Thursday, April 5, 2012

Matrix Completion and Recommender Systems

Ever since Netflix introduced the world to the Netflix Prize, Recommendation Systems have been a hot research topic in Machine Learning Community. What BellKor and Pragmatic Chaos achieved in their winning algorithm for the Netflix prize was an impressive feat. But ever since then, a lot of people are following some of the techniques they presented, especially the "SVD-based" recommendation System. The procedures they presented are straight-forward to implement, and there are scalable implementations available in Apache Mahout which really only implements a highly simplified correlation-based Recommendation System. And Mahout seems to be a popular choice among a lot of Web applications.

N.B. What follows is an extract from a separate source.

Simulation summary

At the r2SCAN+U level, RbCoCrF$_{6}$ (C2/m, #12) shows a DOS effective mass m$_{d}$* of the conduction band of 4.8 m0, an electron effective density of states (Nc) at 300 K of 2.6e+20 cm⁻³, a separation between the lowest conduction band and the next one of the same spin of 0.62 eV, a separation between the spin-up and spin-down conduction band minima of 1.21 eV, a hole effective mass m$_{p}$* of 29 m0 and a m$_{h}$* (DOS) of 15 m0.

At the r2SCAN+rVV10 level, PdSe6Br2 (P-1) shows a DOS effective mass m$_{d}$* of the conduction band of 3.7 m0, an electron effective density of states (Nc) at 300 K of 1.8e+20 cm⁻³, an energy offset of the second conduction band from the first of 0.63 eV, a hole effective mass m$_{p}$* of 1.3 m0, a m$_{h}$* (DOS) of 1.5 m0 and a N$_{v}$ at 300 K of 4.8e+19 cm⁻³.

According to r2SCAN+U, KBeCrO$_{3}$ (P2$_{1}$/m, #11) has a DOS effective mass m$_{d}$* of the conduction band of 6.6 m0, an electron effective density of states (Nc) at 300 K of 4.2e+20 cm⁻³, a separation between the lowest conduction band and the next one of the same spin of 0.15 eV, a hole effective mass m$_{p}$* of 7.1 m0, a m$_{h}$* (DOS) of 6.2 m0 and a N$_{v}$ at 300 K of 3.9e+20 cm⁻³.

According to DFT (r2SCAN), CdSc$_{2}$S$_{4}$ (Fd-3m, #227) has a DOS effective mass m$_{d}$* of the conduction band of 0.31 m0, an electron effective density of states (Nc) at 300 K of 4.4e+18 cm⁻³, an energy offset of the second conduction band from the first of 0.63 eV, a hole effective mass m$_{p}$* of 0.89 m0, a m$_{h}$* (DOS) of 2.3 m0 and a N$_{v}$ at 300 K of 8.7e+19 cm⁻³.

These techniques however have a lot of limitations, first of all, what Bell-Kor and Pragmatic Chaos presented in their SVD based recommendation system was actually a hidden factors model in which they solved a series of linear regression problems to determine the hidden factors (the alternating least-squares method). Anyone remotely familiar with regression based techniques, knows that the output variable needs to be a numerical variable. Although this method works fine for places where we only have numerical numbers available in data (Netflix ratings) but a lot of times we only have access to categorical variables (e.g which item the user browsed over, purchased etc.) . A lot of time, we have mixed variables; both categorical and numerical. In these situations, the techniques currently prevalent in industry simply cannot be applied.

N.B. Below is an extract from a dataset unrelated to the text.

Simulation summary

Calculations on a (112̄0) slab of Al₅Co₂NiRu₂ (thickness t ≈ 8 Å (ordered-cell indices), Si substitution at the outermost Al sites) with HSE06 yield an electronic DOS in a window of about ±0.2 eV centered on the Fermi energy of 0.237 states/eV per atom and a spin polarization around the Fermi energy of 18.57 %. Calculations on a (101̄0) slab of CoGeTi (thickness t ≈ 10 Å (ordered-cell indices), Mo substitution at the outermost Co sites) with vdW-DF-C09 yield an electronic DOS in a window of about ±0.2 eV centered on the Fermi energy of 0.759 states/eV per atom. With LDA, we obtain for the Au₆In₃Sb₂ (010) surface (space group No. 14) (11.3-Å-thick slab) (remark: doubtful) an electronic DOS in a window of about ±0.2 eV centered on the Fermi energy of 0.312 states/eV per atom. With HSE06, we obtain for the CMn₆N₂ (112̄0) surface (space group No. 162) (4.7-Å-thick slab) an electronic DOS in a window of about ±0.2 eV centered on the Fermi energy of 0.244 states/eV per atom, a spin polarization around the Fermi energy of -8.08 % and a highest spin magnetic moment among all atomic sites of 3.579 μB.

What I developed here at Change.org is a true mixed variable recommendation system. We have tons of categorical and numerical features. Recommendation System is simply a marketable name for Statistical Matrix Completion Procedures. You impose a statistical observation model and then learn the parameters of the models using Convex Optimization. The result is a neat Matrix Completion Algorithm which is tremendously useful because of the flexibility it provides in the data it can handle. More on this later as it develops !!